For a more inclusive look back, we turn to "Paleyfest 2000," (31:04), another in the Paley Center's great run of TV panels, this time with Mirkin, Donahue, Doyle-Murray, Riker, Kaufman, Odenkirk, Pepoon and Richdale. (So they got Kaufman, but no Chris Elliott? Seriously?) Once again, Mirkin leads the way in the discussion, though the actors are certainly enthusiastic (I'm no body language expert, but I don't know if Kaufman really wanted to be there and he barely says a word.) There are some cuts in the piece, for some reason, but you do get some of the Q&A from the audience.
The final featurette is actually the longest, the 54:22 "Horrible Secrets of the Writing Room" during which Mirkin, Richdale and Pepoon chat about writing the series. It's a truly interesting discussion, as, in addition to talking about the writing in the show, they talk about theories of comedy, how the writing process worked on the series, influences on them and way more. For anyone interested in writing, this is a must watch.
Also here are pages from the shooting schedules for "Bad Fish," "1977 2000" and "Clip Show," which again gives you another little look at the making of the show. Meanwhile, the temptingly labeled "This Does Nothing - Do Not Select" offers a decent reward for the bad listeners in the audience.
Here's a more detailed breakdown of the extras, with notes on the pieces unique to each episode:
A few bits of historical content are found here, with stills from the set of the pilot, pages from the script and a shot list, along with info on the massive vehicle the show rented to act as the Paperboy 2000. The info about the Landmaster is particularly interesting, if only because of how it's presented, which makes it seem much older than it is.

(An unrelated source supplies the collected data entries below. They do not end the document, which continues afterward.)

Crystal & Space group & Functional & Volume [Å³ per atom] & measured \\
\hline
CaGaAsO & P6$_3$mc, hexagonal & r²SCAN & 18.9 & - \\
rock-salt ZnS & Fm-3m & WC & 15.8 & ZnS (P63mc): volume 19.81 Å³/atom (diffraction) \\
Fr2TlInCl6 & Fm-3m & PBEsol & 33.3 & - \\
LuLi$_5$F$_8$ & I$\bar{4}$m2, tetragonal & optB88-vdW & 10.1 & - \\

Calculated properties

IrErGe in Pnma by DFT-PBE => mean atomic volume 18.6 Å^3/atom
FeCl2F in Cc by r2SCAN+U+rVV10 => mean atomic volume 18.3 Å^3/atom
Tl2CoF5 in P4/mmm by r2SCAN+U => mean atomic volume 18.6 Å^3/atom
Ba2BiO3I in P4/nmm by r2SCAN+rVV10 => mean atomic volume 23.7 Å^3/atom
GaLi3P2 in Ibam by DFT-PBE => mean atomic volume 16.8 Å^3/atom
ZrCuNaS3 in Pnma by DFT-r2SCAN => mean atomic volume 19.6 Å^3/atom
Ga2BaSe4 in Cccm by DFT-r2SCAN => mean atomic volume 29.4 Å^3/atom
Tl2Mn3Se4 in Ibam by DFT-r2SCAN => mean atomic volume 26.4 Å^3/atom
Ta3As2O10F in R3 by r2SCAN+rVV10 => mean atomic volume 14.5 Å^3/atom
MnPF7 in Imma by r2SCAN+U => mean atomic volume 13.9 Å^3/atom
CaB2C4 in I4/mmm by DFT-r2SCAN => mean atomic volume 7.5 Å^3/atom
VO5P in C2/m by r2SCAN+rVV10 => mean atomic volume 12.2 Å^3/atom [measured: VO5P (Pnma): volume = 11.87 Å³/atom (diffraction)]
Pd2CdAs in Cmcm by DFT-r2SCAN => mean atomic volume 17.0 Å^3/atom
RbLaSe2 in R-3m by DFT-PBE => mean atomic volume 34.7 Å^3/atom [measured: volume = 33.60 Å³/atom (153 K, diffraction)]
NiLi2P2 in P2_1/c by r2SCAN+rVV10 => mean atomic volume 13.4 Å^3/atom
Bi2Ni in C2/m by r2SCAN+rVV10 => mean atomic volume 23.5 Å^3/atom
LuCd2TaO6 in P21/c by DFT-HSE06 => mean atomic volume 12.6 Å^3/atom
B1 TiC by DFT-r2SCAN => mean atomic volume 10.1 Å^3/atom [measured: volume = 10.13 Å³/atom (diffraction)]
TiV2O5 in C2/c by DFT-r2SCAN => mean atomic volume 10.4 Å^3/atom
CoO2H in Pmn2_1, non-spin-polarized by r2SCAN+rVV10 => mean atomic volume 6.7 Å^3/atom [measured: CoO2H (P63/mmc): volume = 7.77 Å³/atom (diffraction)]
MnPtO4 in Cmmm by DFT-r2SCAN => mean atomic volume 10.0 Å^3/atom
Cu3Tl4F12 in Immm by DFT-r2SCAN => mean atomic volume 15.5 Å^3/atom
CaNaN4 in I4_1/amd by r2SCAN+rVV10 => mean atomic volume 12.5 Å^3/atom
BiLi2Na in Fm-3m by DFT-r2SCAN => mean atomic volume 21.1 Å^3/atom
CrCoLi2O4 in R-3m by PBE+U => mean atomic volume 8.6 Å^3/atom
Gd4C2NF in R3m by DFT-r2SCAN => mean atomic volume 17.5 Å^3/atom
InAg6Sm in Fm-3m by DFT-r2SCAN => mean atomic volume 19.6 Å^3/atom
BiSnCs in P6_3mc by DFT-HSE06 => mean atomic volume 44.0 Å^3/atom
CaTcO3 in Pm-3m by DFT-r2SCAN => mean atomic volume 12.0 Å^3/atom [measured: CaTcO3 (Pnma): volume = 11.53 Å³/atom (4 K, diffraction)]
WTlSe2Cl in Pca2_1 by DFT-r2SCAN => mean atomic volume 25.7 Å^3/atom
Ti4Li3O9 in Cm by DFT-r2SCAN => mean atomic volume 10.1 Å^3/atom
ReTcO5Cl in P4/nmm by r2SCAN+rVV10 => mean atomic volume 15.3 Å^3/atom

According to HSE06-D3//r²SCAN+rVV10, SiHCl3 on amorphous Al2O3 with 7.2 OH/nm² (coverage 0.90 per nm², intact) (remark: not checked against measurements; one small patch, and a learned potential made the glass; the surface is metastable, as it has a lower form; at best metastable, as a reacted form is lower in r2SCAN+rVV10; a bond of the surface opens) has an adsorption energy (negative if bound) of -1.19 eV.
At the r²SCAN+rVV10 level, SiMe4 adsorbed on Si(110), with one H on each top Si atom (coverage 0.80 per nm², intact) (remark: not checked against measurements) shows an adsorption energy (negative if bound) of -0.28 eV.
According to ωB97M-V//r²SCAN+rVV10, WCl6 bound to hydroxylated monoclinic HfO2(-111), areal OH densities: terminal 2.3/nm², bridging 2.3/nm² (coverage 0.76 per nm², intact) (remark: not checked against measurements; at best metastable, as a reacted form is lower in r2SCAN+rVV10; a bond of the surface opens) has an adsorption energy (negative if bound) of -1.78 eV.
At the ωB97M-V//r²SCAN+rVV10 level, W(CO)6 adsorbed on α-cristobalite SiO2(101) with 2.4 OSiMe3 and 2.4 OH per nm² (coverage 0.61 per nm², intact) (remark: not checked against measurements; one of several forms of this termination) shows an adsorption energy (negative if bound) of -0.55 eV.
According to vdW-DF2, Pt(MeCp)Me3 adsorbed on Mo(110), with half a layer of O in threefold hollows (2×1) (coverage 0.89 per nm², intact) (remark: not checked against measurements) has an adsorption energy (negative if bound) of -0.75 eV.
At the rev-vdW-DF2 level, H2(ad) on an Ir(111) slab preloaded with 3.1 acac ligands per nm² (1.61 nm² cell, acac: acetylacetonate) (remark: this method missed its lab check on clean surfaces; an adsorbed state may be short-lived; only a state on top of the layer, and a chemisorbed one may have been missed; it may split as it lands; the layer has a lower arrangement that the search missed; the search may have missed a lower arrangement of the layer) shows an adsorption energy (negative if bound) of -0.05 eV.
According to rev-vdW-DF2, CH3CH2CH2CH3 adsorbed on the Co/Si-terminated CoSi(100) surface (remark: this method missed its lab check) has an adsorption energy (negative if bound) of -0.56 eV and a formation energy (against CH4(g) and H2(g)) of 1.39 eV.
At the rev-vdW-DF2 level, MoO2Cl2/Ru(0001), clean surface (coverage 0.99 per nm², intact) (remark: the same calculation in r2SCAN+rVV10 missed its lab check; partly dissociated, with a bond stretched by over 18%; at best metastable, as a reacted form is lower in r2SCAN+rVV10) shows an adsorption energy (negative if bound) of -3.21 eV.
Simulation summary

transition-state theory on HSE06-D3(BJ)//r²SCAN+rVV10 with a ωB97M-V cluster correction predicts that the etch step (*Si)SiBr3 + H2O(g) → *SiH + SiBr3(OH)(g) (H2O breaking the last Si-Si back bond) on H-terminated Si(111) (one H per surface Si atom) (A_cell = 1.15 nm²) (remark: r2SCAN+rVV10 missed its lab check on barriers) has a log10 reaction rate (s⁻¹ per free site, from gas, 1 Torr, 25 °C) of -27.6, a log10 reaction rate (s⁻¹ per free site, from gas, 1 Torr, 250 °C) of -14.8, a log10 reaction rate (s⁻¹ per free site, from gas, 1 Torr, 600 °C) of -7.8, a log10 of the rate constant in s⁻¹ for reaction from the adsorbed state at 25 °C of -21.6 and a log10 of the rate constant in s⁻¹ for reaction from the adsorbed state at 250 °C of -8.0.

transition-state theory on rev-vdW-DF2//r²SCAN+rVV10 gives the reaction N2H4(g) → NH2* + NH2* (dissociative adsorption; NH2 goes to the N rest atom and NH2 to the Ga adatom) at an adatom and the nearest rest atom (bare Ga and bare N) on clean GaN(000-1)-(2×2) with Ga adatoms (in-plane supercell area 1.05 nm²) (remark: r2SCAN+rVV10 missed its lab check on barriers) a base-10 logarithm of the per-site rate (s⁻¹, per free site) of barrier crossing from the gas at 1 Torr and 700 °C of 3.6, a base-10 logarithm of the per-site rate (s⁻¹, per free site) of barrier crossing from the gas at 1 Torr and 900 °C of 3.4, a base-10 logarithm of the per-site rate (s⁻¹, per free site) of barrier crossing from the gas at 1 Torr and 1100 °C of 3.2, a log10 of the rate constant in s⁻¹ from the adsorbed state at 700 °C of 7.0, a log10 of the rate constant in s⁻¹ from the adsorbed state at 900 °C of 8.0 and a log10 of the rate constant in s⁻¹ from the adsorbed state at 1100 °C of 8.7.

transition-state theory on ωB97M-V//r²SCAN+rVV10 predicts that the reaction AsH3(g) → AsH2* + H* (dissociative adsorption; AsH2 goes to the Ga atom and H to the P atom) at the two atoms of one dimer (bare Ga and bare P) on bare GaP(001)(2×4) mixed-dimer surface (in-plane supercell area 2.36 nm²) (remark: r2SCAN+rVV10 missed its lab check on barriers) has a base-10 logarithm of the per-site rate (s⁻¹, per free site) of barrier crossing from the gas at 1 Torr and 400 °C of -1.7, a base-10 logarithm of the per-site rate (s⁻¹, per free site) of barrier crossing from the gas at 1 Torr and 550 °C of -0.8, a base-10 logarithm of the per-site rate (s⁻¹, per free site) of barrier crossing from the gas at 1 Torr and 700 °C of -0.2, a log10 of the rate constant in s⁻¹ from the adsorbed state at 400 °C of 4.9, a log10 of the rate constant in s⁻¹ from the adsorbed state at 550 °C of 6.4 and a log10 of the rate constant in s⁻¹ from the adsorbed state at 700 °C of 7.3.

transition-state theory on rev-vdW-DF2//r²SCAN+rVV10 gives the etch step Cl2(g) → Cl (held as an anion, near the surface but with no covalent bond to it) + Cl (on the site's own Si and its neighbour Ge), with the surface's Si-Ge parted (the first reaction of Cl2 near the Si-Si back bond of (*Ge)(*GeCl)(*Si)SiCl) on Si0.5Ge0.5(100)-(2×1) slab with every dimer atom bonded to a single Cl (1.22 nm² slab cell) (remark: r2SCAN+rVV10 missed its lab check on barriers; another bond may react more easily; one random arrangement of the alloy) a log10 of the rate per empty site in s⁻¹ for gas-phase reactant at 1 Torr crossing the barrier at 25 °C of -2.5, a log10 of the rate per empty site in s⁻¹ for gas-phase reactant at 1 Torr crossing the barrier at 250 °C of -0.4, a log10 of the rate per empty site in s⁻¹ for gas-phase reactant at 1 Torr crossing the barrier at 600 °C of 0.9, a log10 of the rate constant (s⁻¹) from the adsorbed state at 25 °C of 4.4 and a log10 of the rate constant (s⁻¹) from the adsorbed state at 250 °C of 7.6.

transition-state theory on HSE06-D3(BJ)//r²SCAN+rVV10 predicts that the reaction O-GaEt2* + H2O → O-GaEt(OH)* + C2H6 (co-reactant's ligand exchange; following O-H* + GaEt3 → O-GaEt2* + C2H6; the grafted Ga is bonded to one O and one OH of the surface) on α-cristobalite SiO2(101) with 4.9 single Si-OH groups per nm² (in-plane supercell area 1.63 nm²) (remark: r2SCAN+rVV10 missed its lab check on barriers) has a base-10 logarithm of the per-site rate (s⁻¹, per free site) of barrier crossing from the gas at 1 Torr and 200 °C of -1.6, a base-10 logarithm of the per-site rate (s⁻¹, per free site) of barrier crossing from the gas at 1 Torr and 300 °C of -1.1, a base-10 logarithm of the per-site rate (s⁻¹, per free site) of barrier crossing from the gas at 1 Torr and 400 °C of -0.7, a log10 of the rate constant in s⁻¹ from the adsorbed state at 100 °C of -3.0, a log10 of the rate constant in s⁻¹ from the adsorbed state at 200 °C of 0.1 and a log10 of the rate constant in s⁻¹ from the adsorbed state at 300 °C of 2.1.

transition-state theory on RPBE//r²SCAN+rVV10 gives the etch step *TiF + HF(g) → *TiF-F + H (on 1 OH) (HF splitting its H-F bond; once the site has reacted with 1 HF) on unmodified anatase TiO2(001) (1.28 nm² slab cell) (remark: not checked against measurements; a barrierless path may exist; a lower path may exist) a log10 of the rate per empty site in s⁻¹ for gas-phase reactant at 1 Torr crossing the barrier at 25 °C of -8.9, a log10 of the rate per empty site in s⁻¹ for gas-phase reactant at 1 Torr crossing the barrier at 250 °C of -3.7, a log10 of the rate per empty site in s⁻¹ for gas-phase reactant at 1 Torr crossing the barrier at 600 °C of -0.9 and a log10 of the rate constant (s⁻¹) from the adsorbed state at 25 °C of -1.5.

transition-state theory on r²SCAN+rVV10 predicts that the etch step HCl(g) → Cl (on 1 Al and 2 Ni) + H (on 1 Al and 1 Ni) (HCl breaking its H-Cl bond) on unpassivated NiAl(110) surface (0.92 nm² slab cell) (remark: not checked against measurements) has a log10 of the rate per empty site in s⁻¹ for gas-phase reactant at 1 Torr crossing the barrier at 600 °C of 4.5, a log10 of the rate constant (s⁻¹) from the adsorbed state at 25 °C of 11.1, a log10 of the rate constant (s⁻¹) from the adsorbed state at 250 °C of 11.5 and a log10 of the rate constant (s⁻¹) from the adsorbed state at 600 °C of 11.7.

transition-state theory on HSE06-D3(BJ)//r²SCAN+rVV10 with a ωB97M-V cluster correction gives the reaction NH3(g) → NH2* + H* (dissociative adsorption) at two bonded surface atoms (bare Ge and bare Ge) on otherwise H-saturated Ge(110) (in-plane supercell area 1.36 nm²) (remark: r2SCAN+rVV10 missed its lab check on barriers) a base-10 logarithm of the per-site rate (s⁻¹, per free site) of barrier crossing from the gas at 1 Torr and 300 °C of -1.9, a base-10 logarithm of the per-site rate (s⁻¹, per free site) of barrier crossing from the gas at 1 Torr and 400 °C of -1.4, a base-10 logarithm of the per-site rate (s⁻¹, per free site) of barrier crossing from the gas at 1 Torr and 500 °C of -0.9, a log10 of the rate constant in s⁻¹ from the adsorbed state at 300 °C of -1.3, a log10 of the rate constant in s⁻¹ from the adsorbed state at 400 °C of 0.8 and a log10 of the rate constant in s⁻¹ from the adsorbed state at 500 °C of 2.3.

transition-state theory on rev-vdW-DF2//r²SCAN+rVV10 predicts that the etch step CHF3(g) → CHF2 (on 2 Co) + F (on 3 Co) (CHF3 breaking its C-F bond) on uncovered Co(0001) surface (0.84 nm² slab cell) (remark: not checked against measurements) has a log10 of the rate per empty site in s⁻¹ for gas-phase reactant at 1 Torr crossing the barrier at 25 °C of -17.8, a log10 of the rate per empty site in s⁻¹ for gas-phase reactant at 1 Torr crossing the barrier at 250 °C of -8.7, a log10 of the rate per empty site in s⁻¹ for gas-phase reactant at 1 Torr crossing the barrier at 600 °C of -3.6, a log10 of the rate constant (s⁻¹) from the adsorbed state at 25 °C of -9.8 and a log10 of the rate constant (s⁻¹) from the adsorbed state at 250 °C of -0.1.

transition-state theory on r²SCAN+rVV10 gives the etch step CH3F(g) → CH3 (on 1 O) + F (on 1 In and 1 Zn) (CH3F breaking its C-F bond) on clean a-InGaZnO4 (1.16 nm² slab cell) (remark: not checked against measurements; one patch of a glass that a learned potential made) a log10 of the rate per empty site in s⁻¹ for gas-phase reactant at 1 Torr crossing the barrier at 250 °C of -6.8, a log10 of the rate per empty site in s⁻¹ for gas-phase reactant at 1 Torr crossing the barrier at 600 °C of -3.1, a log10 of the rate constant (s⁻¹) from the adsorbed state at 25 °C of -15.9, a log10 of the rate constant (s⁻¹) from the adsorbed state at 250 °C of -4.0 and a log10 of the rate constant (s⁻¹) from the adsorbed state at 600 °C of 2.4.

transition-state theory on ωB97M-V//r²SCAN+rVV10 gives the reaction SiCl2(g) + CH3* → CH2(SiHCl2)* (insertion in a surface bond) at a surface C atom at a step's edge on stepped 4H-SiC(0001) surface with bilayer steps, H-terminated except at the reaction site (H on an adjacent C, 2.62 nm² surface cell) (remark: not checked against measurements) a base-10 logarithm of the per-site rate (s⁻¹, per free site) of barrier crossing from the gas at 1 Torr and 1100 °C of -5.4, a base-10 logarithm of the per-site rate (s⁻¹, per free site) of barrier crossing from the gas at 1 Torr and 1350 °C of -4.2, a base-10 logarithm of the per-site rate (s⁻¹, per free site) of barrier crossing from the gas at 1 Torr and 1600 °C of -3.3 and a log10 of the rate constant in s⁻¹ from the adsorbed state at 1100 °C of 4.1.

transition-state theory on r²SCAN+rVV10 gives the etch step CH3F(g) → CH3 (on 2 Cu) + F (on 2 Cu) (CH3F breaking its C-F bond) on uncovered Cu(100) surface (1.01 nm² slab cell) (remark: not checked against measurements) a log10 of the rate per empty site in s⁻¹ for gas-phase reactant at 1 Torr crossing the barrier at 25 °C of -9.4, a log10 of the rate per empty site in s⁻¹ for gas-phase reactant at 1 Torr crossing the barrier at 250 °C of -3.7, a log10 of the rate per empty site in s⁻¹ for gas-phase reactant at 1 Torr crossing the barrier at 600 °C of -0.4, a log10 of the rate constant (s⁻¹) from the adsorbed state at 25 °C of -4.5, a log10 of the rate constant (s⁻¹) from the adsorbed state at 250 °C of 3.0 and a log10 of the rate constant (s⁻¹) from the adsorbed state at 600 °C of 7.1.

"Drivers License" features a big chase scene with Chris and the police, and the extras give a peak into its production, with detailed, well-drawn storyboards and a less-detailed map of the shoot. Far more interesting is the commentary with Mirkin and Walsh. Walsh, CNN's human behavior expert, watched several episodes and offers an analysis of Chris, with thoughts on what's wrong with him, and what may be behind those problems. It's really quite interesting to hear her expert opinion on such a disturbed character.
The production stills show how the episode's big special effects shot was done, while the back-of-the-comics ad for the Neptune 2000 shows the level of detail the series was working on. For the first of six tracks, Mirkin is joined by writer/producers Pepoon and Richdale, but it's still pretty much the Mirkin show, as his vast knowledge and enthusiasm for the series overwhelms his guests.
There's more of the stills from the set, along with a unique map of the production offices (seeing that Kaufman and Odenkirk's offices were next to each other is a bit mindblowing), but the gem of this disc is a random guest commentary appearance by Nealon, whose connection to the show is solely as Mirkin's friend and a fan of Elliott and the show. Together, they create a fun listen.
Included with the set is a 24-page booklet with an entertaining essay on the series by former Washington Post TV critic Tom Shales; airdates, credits and synopses for each episode; and info about the bonus content in the set.